Scheme: University Research Fellowship
Organisation: University College London
Dates: Jan 2013-Dec 2017
Summary: All our information processing technology rests on an underlying mathematical theory -- information theory -- developed by Shannon in the 1940's. He based the theory on "classical" physics: physics pre-dating quantum mechanics. This is often a good approximation, and its success is evident. However, as Shannon himself was aware, a complete theory of information must take quantum effects into account. Quantum information theory includes the classical theory as a special case, but also predicts fundamentally new ways of processing information: quantum computers, quantum cryptography, and even entirely new types of resource such as entanglement. Landauer famously said: "information is physical", and quantum information epitomises this.
Quantum mechanics allows information to be processed in ways not possible classically, but there is a flip side to this: it is extremely difficult to simulate quantum systems on a (classical) computer, an obstacle at the heart of many of the challenges in modern theoretical physics. Materials are made up of atoms obeying quantum laws, and we still do not fully understand properties for which quantum effects are significant, such as superconductivity.

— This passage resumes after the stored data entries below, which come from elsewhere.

S 7.069 8.114 9.976
S 10.586 8.104 9.973
S -5.203 11.138 10.047
S -1.739 11.184 9.97
S 1.728 11.188 9.981
S -3.49 14.25 9.956
S 3.366 14.302 9.996
S -1.772 5.123 10.073
S 8.909 11.061 10.145
S 5.244 11.177 10.143
S 13.897 2.121 10.194
S -6.866 14.202 10.167
Al 15.497 0.421 10.535
S -0.383 1.841 10.566
S 7.667 13.75 10.775

A slab (AlPt25S50, charge -1), relaxed in HSE06:
76
Lattice="17.6268 0 0 -8.8134 15.2653 0 0 0 18" pbc="T T F"
S 15.508 1.224 6.961
S 8.791 1.036 7.212
S 12.267 1.034 7.161
S 0.019 4.048 7.241
S 10.515 4.106 7.19
S 14.05 4.126 7.16
S -1.764 7.126 7.221
S 1.776 7.113 7.232
S 12.312 7.135 7.211
S 0.01 10.172 7.233
S 3.542 10.172 7.232
S 1.761 13.231 7.221
S 5.318 13.226 7.242
S 5.251 1.006 7.314
S 3.52 4.045 7.291
S 7.018 4.078 7.255
S 5.286 7.125 7.255
S 8.791 7.148 7.255
S -3.521 10.189 7.284
S 7.071 10.195 7.291
S 10.568 10.215 7.313
S -1.77 13.221 7.284
S 1.804 0.924 7.441
S -5.267 13.218 7.428
S 8.916 13.242 7.441
Pt 10.558 0.008 8.433
Pt 14.037 0.045 8.388
Pt 12.299 3.076 8.38
Pt 15.793 3.088 8.387
Pt -0.001 6.097 8.447
Pt 14.086 6.118 8.433
Pt 3.533 12.218 8.448
Pt 17.569 0.034 8.507
Pt 1.761 3.034 8.527
Pt 5.278 3.048 8.521
Pt 8.794 3.063 8.451
Pt 3.522 6.101 8.481
Pt 7.04 6.113 8.483
Pt 10.558 6.118 8.45
Pt -5.276 9.149 8.492
Pt -1.746 9.148 8.468
Pt 1.773 9.154 8.454
Pt 5.291 9.165 8.481
Pt 8.813 9.17 8.521
Pt 0.018 12.204 8.469
Pt 7.067 12.224 8.527
Pt -1.748 15.261 8.493
Pt -3.483 12.188 8.568
Pt -6.988 12.173 8.67
Pt -5.223 15.232 8.67
S 10.57 2.047 9.642
S 14.04 2.072 9.591
S 12.326 5.088 9.641
S 7.068 2.033 9.714
S -0.097 2.078 9.668
S -1.777 5.111 9.671
S 1.747 5.105 9.7
S 5.285 5.098 9.721
S 8.809 5.091 9.692
S -3.506 8.132 9.697
S 0.015 8.129 9.676
S 3.523 8.143 9.691
S 7.041 8.14 9.721
S 10.588 8.128 9.713
S -1.698 11.157 9.73
S 1.781 11.189 9.676
S 5.266 11.2 9.701
S 0.018 14.237 9.697
S 3.499 14.25 9.671
S 6.966 14.311 9.669
S 3.535 2.062 9.8
S -5.205 11.106 9.81
S 8.796 11.173 9.8
S -3.407 14.22 9.811
S -6.496 13.927 10.204
Al -8.436 15.047 11.039

A slab (AlPt25S50, net moment 1 μB), relaxed in HSE06:
76
Lattice="17.6268 0 0 -8.8134 15.2653 0 0 0 18" pbc="T T F"
S 12.067 1.136 7.286
S 5.232 1.015 7.446
S 8.732 1.016 7.39
S 3.592 4.148 7.4
S 7.014 4.108 7.389
S 10.568 4.091 7.41
S 8.798 7.147 7.431
S -1.757 7.089 7.537
S 1.732 7.105 7.526
S 12.358 7.111 7.48
S 5.273 7.188 7.484
S -3.515 10.153 7.513
S 0.002 10.15 7.508
S 10.588 10.193 7.548
S -1.78 13.205 7.475
S 1.777 13.203 7.504
S 14.156 4.029 7.565
S 3.54 10.204 7.57
S 7.036 10.278 7.606
S -5.306 13.199 7.565
S 1.643 0.976 7.682
S -0.068 3.97 7.681
S 15.887 0.92 7.825
S 8.852 13.234 7.764
S 5.385 13.28 7.795
Pt 5.276 3.071 8.648
Pt 8.766 3.067 8.602
Pt 7.016 -0.001 8.663
Pt 10.486 0.014 8.652
Pt 12.245 3.071 8.674
Pt 3.529 6.113 8.705
Pt 7.037 6.12 8.66
Pt 10.557 6.105 8.66
Pt 14.096 6.088 8.75
Pt -5.273 9.131 8.735
Pt -1.756 9.137 8.741
Pt 8.822 9.143 8.736
Pt 1.759 9.151 8.748
Pt -3.509 12.188 8.742
Pt -0.008 12.2 8.711
Pt 13.909 0.075 8.793
Pt 1.783 3.046 8.767
Pt -0.006 6.078 8.786
Pt 5.285 9.176 8.786
Pt 3.517 12.224 8.817
Pt -5.277 15.252 8.767
Pt -6.996 12.165 8.868
Pt 15.812 3.035 8.953
Pt 7.107 12.174 9.01
Pt -8.728 15.168 9.089
S 10.481 2.052 9.848
S 7.036 2.048 9.856
S 3.567 2.055 9.938
S 5.302 5.09 9.894
S 8.789 5.08 9.859
S 12.286 5.1 9.94
S 10.575 8.099 9.929
S -3.498 14.238 9.947
S -0.055 14.246 9.914
S -1.791 5.123 10.045
S 1.804 5.075 9.962
S -3.525 8.119 9.962
S 0.005 8.133 9.971
S 3.521 8.126 9.974
S 7.064 8.112 9.952
S -5.216 11.129 10.01
S -1.749 11.179 9.952
S 1.728 11.189 9.966
S 3.371 14.308 9.963
S 8.905 11.057 10.1
S 5.25 11.167 10.101
S -6.874 14.187 10.138
S 13.919 2.146 10.154
Al 15.502 0.429 10.469
S -0.378 1.851 10.533
S 7.689 13.766 10.714

A slab (AlPt25S50, charge +2, net moment 1 μB), relaxed in rev-vdW-DF2:
76
Lattice="17.756 0 0 -8.878 15.3771 0 0 0 18" pbc="T T F"
S 8.878 1 7.03
S 7.091 4.094 6.99
S 10.664 4.094 6.991
S 5.305 7.189 7.028
S 8.878 7.189 6.99
S 12.451 7.188 7.029
S 1.793 1.034 7.074
S 5.296 0.992 7.07
S 12.46 0.992 7.071
S 15.963 1.035 7.076
S -0.001 4.081 7.121
S 3.508 4.09 7.069
S 14.248 4.09 7.071
S -1.759 7.176 7.087
S 1.758 7.176 7.087
S -3.542 10.266 7.087
S 0 10.251 7.099
S 3.542 10.267 7.087
S 7.089 10.294 7.069
S 10.667 10.294 7.069
S -5.343 13.337 7.12
S -1.784 13.312 7.087
S 1.784 13.312 7.087
S 5.343 13.337 7.121
S 8.878 13.307 7.072
Pt 8.878 3.077 8.24
Pt 7.103 6.15 8.239
Pt 10.652 6.15 8.24
Pt 0.001 -0.001 8.264
Pt 7.104 0.001 8.301
Pt 10.652 0.001 8.302
Pt 5.336 3.08 8.269
Pt 12.42 3.08 8.27
Pt 0 6.148 8.349
Pt -3.553 6.152 8.302
Pt 3.553 6.152 8.3
Pt -5.327 9.224 8.3
Pt -1.775 9.226 8.335
Pt 1.775 9.226 8.335
Pt 5.327 9.224 8.3
Pt 8.878 9.216 8.268
Pt -3.553 12.303 8.349
Pt 0 12.301 8.335
Pt 3.553 12.303 8.349
Pt 3.569 0.025 8.364
Pt 14.187 0.026 8.364
Pt 1.807 3.077 8.362
Pt 15.949 3.077 8.364
Pt 7.116 12.273 8.362
Pt 10.64 12.274 8.361
S 7.115 2.075 9.509
S 10.641 2.075 9.51
S 5.354 5.124 9.509
S 8.878 5.126 9.474
S 12.401 5.124 9.51
S 3.571 8.189 9.55
S 7.118 8.178 9.508
S 10.638 8.178 9.509
S 0 2.027 9.632
S 3.6 2.078 9.589
S 14.155 2.078 9.59
S -1.796 5.132 9.591
S 1.796 5.132 9.59
S -3.572 8.19 9.55
S 0 8.199 9.583
S 8.878 11.221 9.588
S -5.332 11.256 9.59
S -1.778 11.277 9.583
S 1.777 11.277 9.583
S 5.331 11.256 9.59
S -7.123 14.363 9.633
S -3.536 14.366 9.591
S 0 14.375 9.551
S 3.535 14.366 9.591
S 7.123 14.363 9.633
Al -0.002 0.004 11.01

A slab (AlPt64S128, charge +2, net moment 1 μB), relaxed in r2SCAN+rVV10:
193
Lattice="28.1884 0 0 -14.0942 24.4119 0 0 0 18" pbc="T T F"
S 10.56 4.054 7.029
S 14.094 4.052 7.016
S 17.628 4.054 7.03
S 8.791 7.119 7.029
S 12.326 7.117 6.996
S 15.862 7.117 6.996
S 19.397 7.119 7.03
S 10.556 10.18 7.016
S 14.094 10.179 6.996
S 17.632 10.18 7.016
S 12.325 13.239 7.029
S 15.864 13.239 7.029
S 5.248 0.987 7.149
S 8.791 0.996 7.088
S 12.327 0.995 7.065
S 15.862 0.995 7.065
S 19.397 0.996 7.089
S 22.941 0.987 7.15
S 3.479 4.051 7.15
S 7.028 4.057 7.066
S 21.161 4.057 7.066
S 24.71 4.051 7.15
S -1.744 7.11 7.15
S 1.744 7.11 7.149
S 5.258 7.115 7.088
S 22.93 7.115 7.089
S -3.505 10.173 7.12
S 0 10.17 7.146
S 3.505 10.173 7.119
S 7.025 10.178 7.065
S 21.164 10.178 7.066
S -5.269 13.233 7.111
S -1.755 13.227 7.143
S 1.755 13.227 7.143
S 5.269 13.233 7.11
S 8.792 13.239 7.065
S 19.396 13.239 7.065
S -7.036 16.29 7.119
S -3.517 16.279 7.143
S 3.517 16.279 7.143
S 7.036 16.29 7.119
S 10.561 16.301 7.088
S 14.094 16.297 7.066
S 17.627 16.3 7.088
S -8.809 19.347 7.149
S -5.286 19.327 7.146
S -1.762 19.318 7.143
S 1.762 19.318 7.143
S 5.286 19.327 7.146
S 8.809 19.347 7.15
S 12.325 19.374 7.15
S 15.863 19.374 7.149
S -7.065 22.367 7.149
S -3.531 22.361 7.119
S 0 22.359 7.11
S 3.531 22.361 7.119
S 7.065 22.367 7.15
S 1.774 1.024 7.153
S 26.415 1.024 7.153
S 0 4.044 7.194
S 0 16.275 7.152
S -10.592 22.39 7.193
S 10.592 22.39 7.194
S 14.094 22.364 7.153
Pt 14.094 6.103 8.242
Pt 12.333 9.154 8.242
Pt 15.856 9.154 8.242
Pt 0 0 8.344
Pt 10.572 0 8.335
Pt 14.094 0 8.324
Pt 17.617 0 8.336
Pt 8.814 3.054 8.303
Pt 12.334 3.052 8.278
Pt 15.855 3.052 8.279
Pt 19.375 3.054 8.304
Pt 7.051 6.106 8.303
Pt 10.573 6.104 8.258
Pt 17.615 6.104 8.258
Pt 21.137 6.106 8.304
Pt -5.286 9.155 8.336
Pt 5.286 9.155 8.335
Pt 8.81 9.155 8.278
Pt 19.379 9.155 8.279
Pt -7.047 12.206 8.324
Pt 7.047 12.206 8.324
Pt 10.57 12.205 8.278
Pt 14.094 12.203 8.258
Pt 17.618 12.205 8.278
Pt -8.808 15.257 8.336
Pt 8.808 15.256 8.335
Pt 12.332 15.252 8.303
Pt 15.856 15.252 8.303
Pt 3.541 0.026 8.439
Pt 7.05 0.002 8.372
Pt 21.138 0.002 8.372
Pt 24.648 0.026 8.439
Pt 1.793 3.054 8.439
Pt 5.296 3.058 8.353
Pt 22.892 3.058 8.353
Pt 26.396 3.054 8.439
Pt -3.527 6.105 8.372
Pt 0 6.1 8.417
Pt 3.527 6.105 8.372
Pt -1.762 9.154 8.385
Pt 1.762 9.154 8.385
Pt -3.523 12.206 8.371
Pt 0 12.206 8.391
Pt 3.523 12.206 8.37
Pt -5.285 15.257 8.371
Pt -1.762 15.258 8.393
Pt 1.762 15.258 8.393
Pt 5.285 15.257 8.37
Pt -10.571 18.305 8.372
Pt -7.047 18.309 8.385
Pt -3.523 18.309 8.391
Pt 0 18.309 8.393
Pt 3.523 18.309 8.391
Pt 7.047 18.309 8.385
Pt 10.571 18.305 8.372
Pt 14.094 18.296 8.353
Pt 12.346 21.333 8.439
Pt 15.843 21.332 8.439
Pt -8.811 21.362 8.417
Pt -5.286 21.36 8.385
Pt -1.762 21.36 8.371
Pt 1.762 21.36 8.371
Pt 5.286 21.36 8.385
Pt 8.811 21.362 8.417
S 10.578 2.055 9.548
S 14.094 2.054 9.536
S 17.61 2.055 9.549
S 8.827 5.096 9.529
S 12.338 5.098 9.5
S 15.85 5.098 9.5
S 19.362 5.096 9.53
S 7.069 8.134 9.548
S 10.584 8.136 9.5
S 14.094 8.137 9.482
S 17.604 8.136 9.5
S 21.12 8.134 9.549
S 8.826 11.179 9.536
S 12.34 11.178 9.5
S 15.849 11.178 9.5
S 19.362 11.179 9.536
S 10.585 14.223 9.548
S 14.094 14.22 9.529
S 17.604 14.223 9.548
S 7.066 2.058 9.587
S 21.123 2.058 9.587
S 5.315 5.09 9.587
S 22.873 5.09 9.587
S -3.543 8.132 9.608
S 0 8.137 9.643
S 3.543 8.132 9.608
S -5.304 11.18 9.588
S -1.77 11.184 9.629
S 1.77 11.184 9.629
S 5.304 11.18 9.587
S -7.064 14.229 9.588
S -3.534 14.234 9.625
S 0 14.237 9.64
S 3.534 14.234 9.625
S 7.064 14.229 9.587
S -8.823 17.278 9.608
S -5.293 17.287 9.629
S -1.764 17.293 9.64
S 1.764 17.293 9.64
S 5.293 17.287 9.629
S 8.823 17.277 9.608
S 12.344 17.264 9.587
S 15.845 17.264 9.587
S -7.047 20.343 9.643
S 7.047 20.343 9.643
S -3.523 20.353 9.629
S 0 20.355 9.625
S 3.523 20.353 9.629
S -5.28 23.414 9.608
S -1.76 23.415 9.588
S 1.76 23.415 9.588
S 5.28 23.414 9.608
S 0 2.02 9.73
S 3.569 2.061 9.671
S 24.619 2.061 9.671
S -1.781 5.092 9.665
S 1.781 5.092 9.665
S -10.575 20.324 9.665
S 10.575 20.324 9.665
S 14.094 20.291 9.671
S -12.345 23.402 9.729
S -8.794 23.408 9.665
S 8.795 23.408 9.665
S 12.345 23.402 9.73
Al 0 0 11.004

A slab (AlPt25S50, charge +1), relaxed in rev-vdW-DF2:
76
Lattice="17.756 0 0 -8.878 15.3771 0 0 0 18" pbc="T T F"
S 5.313 1.012 6.839
S 8.878 1.016 6.82
S 12.443 1.012 6.836
S 15.982 1.026 6.849
S 3.531 4.095 6.84
S 7.098 4.099 6.805
S 10.656 4.099 6.803
S 14.224 4.096 6.836
S -1.768 7.176 6.844
S 1.768 7.176 6.845
S 5.318 7.181 6.821
S 8.877 7.18 6.804
S 12.437 7.181 6.819
S -3.547 10.258 6.844
S 0 10.251 6.85
S 3.548 10.258 6.845
S 7.098 10.271 6.838
S 10.659 10.271 6.838
S -1.779 13.321 6.845
S 1.78 13.321 6.844
S 1.777 1.026 6.85
S 0.001 4.093 6.861
S -5.333 13.331 6.861
S 5.334 13.331 6.86
S 8.878 13.328 6.85
Pt 0.001 0.001 8.084
Pt 3.562 0.011 8.105
Pt 7.105 0.001 8.076
Pt 10.652 0.002 8.075
Pt 14.195 0.012 8.103
Pt 1.79 3.079 8.107
Pt 5.331 3.078 8.066
Pt 8.878 3.077 8.051
Pt 12.424 3.079 8.062
Pt 15.966 3.08 8.103
Pt -3.553 6.152 8.075
Pt 0 6.151 8.097
Pt 3.553 6.152 8.077
Pt 7.103 6.151 8.052
Pt 10.653 6.151 8.05
Pt -5.327 9.224 8.076
Relaxed structures from a DFT study of the bcc Mo(001) / 15.1 O atoms per nm² / bcc Mo(001) junction

They can include metastable forms and reference structures, such as a clean host or a free molecule. Learned potentials proposed many of the starting structures, and made any amorphous part.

Turning Landauer's maxim on its head, we can use information theory to study physics. Much of theoretical physics concerns the behaviour of complex quantum many-body systems systems. Quantum information theory studies how to deliberately engineer complex many-body quantum systems to produce useful behaviour (such as quantum computing). In my research, I use quantum information theory to tackle some of the challenging fundamental open questions in quantum many-body and condensed matter physics.
This remarkable marriage of physics, mathematics and computer science is, for me, one the most fascinating ideas in current science. Beyond the potential technological applications, it probes the deepest aspects of both quantum physics and information.